The 2-D cross-correlation of an M-by-N matrix, X, and a P-by-Q matrix, H, is a matrix, C, of size M+P–1 by N+Q–1. Its elements are given by

$C\left(k,l\right)=\sum _{m=0}^{M-1}\sum _{n=0}^{N-1}X\left(m,n\right)\text{\hspace{0.17em}}\overline{H}\left(m-k,n-l\right),\text{ }\text{ }\text{ }\begin{array}{c}-\left(P-1\right)\le k\le M-1,\\ -\left(Q-1\right)\le l\le N-1,\end{array}$

where the bar over H denotes complex conjugation.

The output matrix, C(k,l), has negative and positive row and column indices.

• A negative row index corresponds to an upward shift of the rows of H.

• A negative column index corresponds to a leftward shift of the columns of H.

• A positive row index corresponds to a downward shift of the rows of H.

• A positive column index corresponds to a rightward shift of the columns of H.

To cast the indices in MATLAB form, add the size of H: the element C(k,l) corresponds to C(k+P,l+Q) in the workspace.

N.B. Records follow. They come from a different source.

Relaxed structures: Ge5Si2C

One point defect at a time was put into Ge5Si2C: C vacancy; C-on-Si antisite (site 1 of 2); Ge vacancy (site 3 of 5). The perfect cell has 32 atoms. Its lattice was held, and the atoms relaxed.

Ge5Si2C (P3m1), relaxed in PBEsol (GPAW):
{"group": "P3m1", "cell": {"a": 3.782, "c": 12.535}, "sites": [["C", "1b", "1/3", "2/3", 0.8448], ["Ge", "1a", 0, 0, 0.413], ["Ge", "1a", 0, 0, 0.6062], ["Ge", "1a", 0, 0, 0.8885], ["Ge", "1b", "1/3", "2/3", 0.6843], ["Ge", "1c", "2/3", "1/3", 0.3372], ["Si", "1a", 0, 0, 0.0811], ["Si", "1c", "2/3", "1/3", 0.1449]]}

A neutral C vacancy in Ge5Si2C (P3m1), 32-atom cell, relaxed in PBEsol (GPAW):
{"group": "P3m1", "cell": {"a": 7.563, "c": 12.535}, "sites": [["C", "3d", 0.5083, 0.0165, 0.1639], ["Ge", "1a", 0, 0, 0.2023], ["Ge", "1b", "1/3", "2/3", 0.1182], ["Ge", "1b", "1/3", "2/3", 0.3935], ["Ge", "1b", "1/3", "2/3", 0.5898], ["Ge", "1c", "2/3", "1/3", 0.6553], ["Ge", "3d", 0.1662, 0.3324, 0.6687], ["Ge", "3d", 0.2808, 0.1404, 0.3883], ["Ge", "3d", 0.3261, 0.1631, 0.5849], ["Ge", "3d", 0.3678, 0.1839, 0.1189], ["Ge", "3d", 0.5056, 0.0112, 0.3249], ["Si", "1b", "1/3", "2/3", 0.9242], ["Si", "1c", "2/3", "1/3", 0.8517], ["Si", "3d", 0.166, 0.3321, 0.8622], ["Si", "3d", 0.3382, 0.1691, 0.9247]]}

A neutral C-on-Si antisite (site 1 of 2) in Ge5Si2C (P3m1), 32-atom cell, relaxed in PBEsol (GPAW):
{"group": "P3m1", "cell": {"a": 7.563, "c": 12.535}, "sites": [["C", "1a", 0, 0, 0.9196], ["C", "1c", "2/3", "1/3", 0.1548], ["C", "3d", 0.1673, 0.3346, 0.1496], ["Ge", "1a", 0, 0, 0.0943], ["Ge", "1a", 0, 0, 0.3894], ["Ge", "1a", 0, 0, 0.5822], ["Ge", "1b", "1/3", "2/3", 0.6643], ["Ge", "1c", "2/3", "1/3", 0.3155], ["Ge", "3d", 0.0004, 0.5002, 0.3948], ["Ge", "3d", 0.0019, 0.5009, 0.1081], ["Ge", "3d", 0.1664, 0.3329, 0.3116], ["Ge", "3d", 0.3241, 0.1621, 0.6694], ["Ge", "3d", 0.5015, 0.003, 0.592], ["Si", "1b", "1/3", "2/3", 0.8571], ["Si", "3d", 0.2916, 0.1458, 0.8654], ["Si", "3d", 0.501, 0.002, 0.9167]]}

A neutral Ge vacancy (site 3 of 5) in Ge5Si2C (P3m1), 32-atom cell, relaxed in PBEsol (GPAW):
{"group": "P3m1", "cell": {"a": 7.563, "c": 12.535}, "sites": [["C", "1c", "2/3", "1/3", 0.1544], ["C", "3d", 0.203, 0.406, 0.1584], ["Ge", "1a", 0, 0, 0.3756], ["Ge", "1a", 0, 0, 0.5748], ["Ge", "1b", "1/3", "2/3", 0.6618], ["Ge", "1c", "2/3", "1/3", 0.3139], ["Ge", "3d", 0.0137, 0.5068, 0.1049], ["Ge", "3d", 0.1748, 0.3496, 0.3096], ["Ge", "3d", 0.3234, 0.1617, 0.6661], ["Ge", "3d", 0.5023, 0.0047, 0.5908], ["Ge", "3d", 0.5025, 0.005, 0.3974], ["Si", "1a", 0, 0, 0.9519], ["Si", "1b", "1/3", "2/3", 0.8537], ["Si", "3d", 0.3142, 0.1571, 0.8607], ["Si", "3d", 0.5015, 0.0031, 0.913]]}

Relaxed structures: Co2NiRu5

In Co2NiRu5, every Co atom was replaced by Fe, Pd or Pt. Each began in the structure of Co2NiRu5, and the atoms and the lattice relaxed within its symmetry.

Co2NiRu5 (I4/mmm), spin-polarized, relaxed in r2SCAN+rVV10:
{"group": "I4/mmm", "cell": {"a": 3.701, "c": 14.49}, "sites": [["Co", "4e", 0, 0, 0.2527], ["Ni", "2b", 0, 0, 0.5], ["Ru", "2a", 0, 0, 0], ["Ru", "8g", 0, 0.5, 0.1286]]}

Fe2NiRu5 (I4/mmm), relaxed in PBEsol:
{"group": "I4/mmm", "cell": {"a": 3.656, "c": 14.599}, "sites": [["Fe", "4e", 0, 0, 0.2526], ["Ni", "2b", 0, 0, 0.5], ["Ru", "2a", 0, 0, 0], ["Ru", "8g", 0, 0.5, 0.1296]]}

Fe2NiRu5 (I4/mmm), relaxed in r2SCAN+rVV10:
{"group": "I4/mmm", "cell": {"a": 3.66, "c": 14.615}, "sites": [["Fe", "4e", 0, 0, 0.2527], ["Ni", "2b", 0, 0, 0.5], ["Ru", "2a", 0, 0, 0], ["Ru", "8g", 0, 0.5, 0.1298]]}

Pd2NiRu5 (I4/mmm), relaxed in PBEsol:
{"group": "I4/mmm", "cell": {"a": 3.733, "c": 15.275}, "sites": [["Ni", "2b", 0, 0, 0.5], ["Pd", "4e", 0, 0, 0.2539], ["Ru", "2a", 0, 0, 0], ["Ru", "8g", 0, 0.5, 0.1192]]}

Pd2NiRu5 (I4/mmm), relaxed in r2SCAN+rVV10:
{"group": "I4/mmm", "cell": {"a": 3.736, "c": 15.337}, "sites": [["Ni", "2b", 0, 0, 0.5], ["Pd", "4e", 0, 0, 0.2544], ["Ru", "2a", 0, 0, 0], ["Ru", "8g", 0, 0.5, 0.1189]]}

Pt2NiRu5 (I4/mmm), relaxed in PBEsol:
{"group": "I4/mmm", "cell": {"a": 3.756, "c": 15.231}, "sites": [["Ni", "2b", 0, 0, 0.5], ["Pt", "4e", 0, 0, 0.2541], ["Ru", "2a", 0, 0, 0], ["Ru", "8g", 0, 0.5, 0.1191]]}

Pt2NiRu5 (I4/mmm), relaxed in r2SCAN+rVV10:
{"group": "I4/mmm", "cell": {"a": 3.759, "c": 15.286}, "sites": [["Ni", "2b", 0, 0, 0.5], ["Pt", "4e", 0, 0, 0.2545], ["Ru", "2a", 0, 0, 0], ["Ru", "8g", 0, 0.5, 0.1188]]}

Pt2NiRu5 (I4/mmm), held on the lattice of Co2NiRu5, relaxed in r2SCAN:
{"group": "I4/mmm", "cell": {"a": 3.713, "c": 14.53}, "sites": [["Ni", "2b", 0, 0, 0.5], ["Pt", "4e", 0, 0, 0.253], ["Ru", "2a", 0, 0, 0], ["Ru", "8g", 0, 0.5, 0.1187]]}

Pt2NiRu5 (I4/mmm), held on the lattice of Co2NiRu5, relaxed in PBEsol:
{"group": "I4/mmm", "cell": {"a": 3.656, "c": 14.63}, "sites": [["Ni", "2b", 0, 0, 0.5], ["Pt", "4e", 0, 0, 0.253], ["Ru", "2a", 0, 0, 0], ["Ru", "8g", 0, 0.5, 0.1191]]}

Pt2NiRu5 (I4/mmm), held on the lattice of Co2NiRu5, relaxed in r2SCAN+rVV10:
{"group": "I4/mmm", "cell": {"a": 3.702, "c": 14.489}, "sites": [["Ni", "2b", 0, 0, 0.5], ["Pt", "4e", 0, 0, 0.2529], ["Ru", "2a", 0, 0, 0], ["Ru", "8g", 0, 0.5, 0.1187]]}

Relaxed structures from a DFT study of gaseous AsHEt; name: ethylhydridoarsenic

They can include metastable forms and fragments. An ion may have rearranged or come apart. Learned potentials proposed many of the starting structures.

The neutral form of AsHEt (1 As, 2 C and 6 H atoms, doublet), relaxed in ωB97X-D3(BJ):
9
pbc="F F F"
As 0.337 0.578 -1.822
H 0.896 1.995 -1.784
C -0.418 -0.933 0.528
C 0.175 0.416 0.131
H -1.414 -1.067 0.098
H 0.207 -1.758 0.175
H -0.508 -1.023 1.614
H 1.169 0.552 0.567
H -0.445 1.241 0.492

The cation of AsHEt (1 As, 2 C and 6 H atoms, charge +1, singlet), relaxed in ωB97X-D3(BJ):
9
pbc="F F F"
As -0.453 1.472 -0.445
H -1.845 1.024 -0.037
C 0.392 -0.294 0.654
C 0.149 -0.309 -0.854
H 0.132 0.75 1.168
H -0.262 -0.958 1.215
H 1.444 -0.342 0.931
H 1.052 -0.33 -1.454
H -0.609 -1.012 -1.178

The anion of AsHEt (1 As, 2 C and 6 H atoms, charge -1, singlet), relaxed in ωB97X-D3(BJ):
9
pbc="F F F"
As -1.459 1.349 -0.608
H -2.309 0.577 0.416
C 0.763 -0.245 0.593
C -0.037 -0.06 -0.696
H 1.222 0.702 0.893
H 0.101 -0.549 1.411
H 1.557 -1.004 0.497
H 0.635 0.248 -1.506
H -0.473 -1.018 -1.001
Relaxed surfaces of Ti3H (P-3m1)

Miller indices refer to the conventional cell with roughly a = 3.0 Å, c = 14.2 Å. A slab's termination, or an adsorbate's site, needn't be the most stable one. Unless it was free, the lattice is the bulk crystal's, which may come from another functional.

A (0001) slab (2 H and 6 Ti atoms), relaxed in RPBE:
8
Lattice="2.9897 0 0 -1.4948 2.5891 0 0 0 28.0544" pbc="T T F"
H 1.495 0.863 7.229
Ti 0 1.726 8.222
Ti 1.495 0.863 10.498
Ti 0 1.726 12.871
Ti 1.495 0.863 15.183
Ti 0 1.726 17.556
Ti 1.495 0.863 19.832
H 0 1.726 20.825

A (0001) slab with O added as an adsorbate (6 H, 1 O and 18 Ti atoms), relaxed in RPBE with the first 15 atoms held:
25
Lattice="0 5.1783 0 -4.4845 2.5891 0 0 0 28.0544" pbc="T T F"
H -1.495 0.863 5.979
H -2.99 3.452 5.979
H 0 3.452 5.979
Ti -2.99 1.726 6.972
Ti 0 1.726 6.972
Ti -1.495 4.315 6.972
Ti -1.495 0.863 9.248
Ti -2.99 3.452 9.248
Ti 0 3.452 9.248
Ti -2.99 1.726 11.621
Ti 0 1.726 11.621
Ti -1.495 4.315 11.621
Ti -1.495 0.863 13.933
Ti -2.99 3.452 13.933
Ti 0 3.452 13.933
Ti -2.98 1.72 16.263
Ti 0 1.737 16.263
Ti -1.505 4.31 16.263
Ti -1.4 0.808 18.647
Ti -3.084 3.398 18.647
Ti 0 3.561 18.647
H -2.758 1.592 19.419
H 0 1.994 19.419
H -1.727 4.181 19.419
O 0 0 19.67

A (0001) slab (6 H and 18 Ti atoms), relaxed in RPBE with the first 15 atoms held:
24
Lattice="0 5.1783 0 -4.4845 2.5891 0 0 0 28.0544" pbc="T T F"
H -1.495 0.863 5.979
H -2.99 3.452 5.979
H 0 3.452 5.979
Ti -2.99 1.726 6.972
Ti 0 1.726 6.972
Ti -1.495 4.315 6.972
Ti -1.495 0.863 9.248
Ti -2.99 3.452 9.248
Ti 0 3.452 9.248
Ti -2.99 1.726 11.621
Ti 0 1.726 11.621
Ti -1.495 4.315 11.621
Ti -1.495 0.863 13.933
Ti -2.99 3.452 13.933
Ti 0 3.452 13.933
Ti -2.99 1.726 16.307
Ti 0 1.726 16.306
Ti -1.495 4.315 16.307
Ti -1.494 0.864 18.577
Ti -2.991 3.453 18.577
Ti 0 3.451 18.577
H -2.99 1.726 19.57
H 0 1.726 19.573
H -1.495 4.315 19.57

A (0001) slab with H2O added as an adsorbate (8 H, 1 O and 18 Ti atoms), relaxed in RPBE with the first 15 atoms held:
27
Lattice="0 5.1783 0 -4.4845 2.5891 0 0 0 28.0544" pbc="T T F"
H -1.495 0.863 5.979
H -2.99 3.452 5.979
H 0 3.452 5.979
Ti -2.99 1.726 6.972
Ti 0 1.726 6.972
Ti -1.495 4.315 6.972
Ti -1.495 0.863 9.248
Ti -2.99 3.452 9.248
Ti 0 3.452 9.248
Ti -2.99 1.726 11.621
Ti 0 1.726 11.621
Ti -1.495 4.315 11.621
Ti -1.495 0.863 13.933
Ti -2.99 3.452 13.933
Ti 0 3.452 13.933
Ti 0 1.73 16.31
Ti -1.493 4.315 16.309
Ti -2.992 6.904 16.309
Ti -1.495 0.865 18.578
Ti -2.99 3.454 18.578
Ti 0 3.454 18.586
H -2.985 1.729 19.573
H 0 1.726 19.575
H -1.5 4.318 19.573
H -0.761 3.314 23.298
O 0 3.916 23.286
H -3.724 5.903 23.298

For example, consider this 2-D cross-correlation:

X = ones(2,3); H = [1 2; 3 4; 5 6]; % H is 3 by 2 C = xcorr2(X,H)
C = 6 11 11 5 10 18 18 8 6 10 10 4 2 3 3 1

The C(1,1) element in the output corresponds to C(1–3,1–2) = C(–2,–1) in the defining equation, which uses zero-based indexing. To compute the C(1,1) element, shift H two rows up and one column to the left. Accordingly, the only product in the cross-correlation sum is X(1,1)*H(3,2) = 6. Using the defining equation, you obtain

$C\left(-2,-1\right)=\sum _{m=0}^{1}\sum _{n=0}^{2}X\left(m,n\right)\text{\hspace{0.17em}}\overline{H}\left(m+2,n+1\right)=X\left(0,0\right)\text{\hspace{0.17em}}\overline{H}\left(2,1\right)=1\text{\hspace{0.17em}}×\text{\hspace{0.17em}}6=6,$

with all other terms in the double sum equal to zero.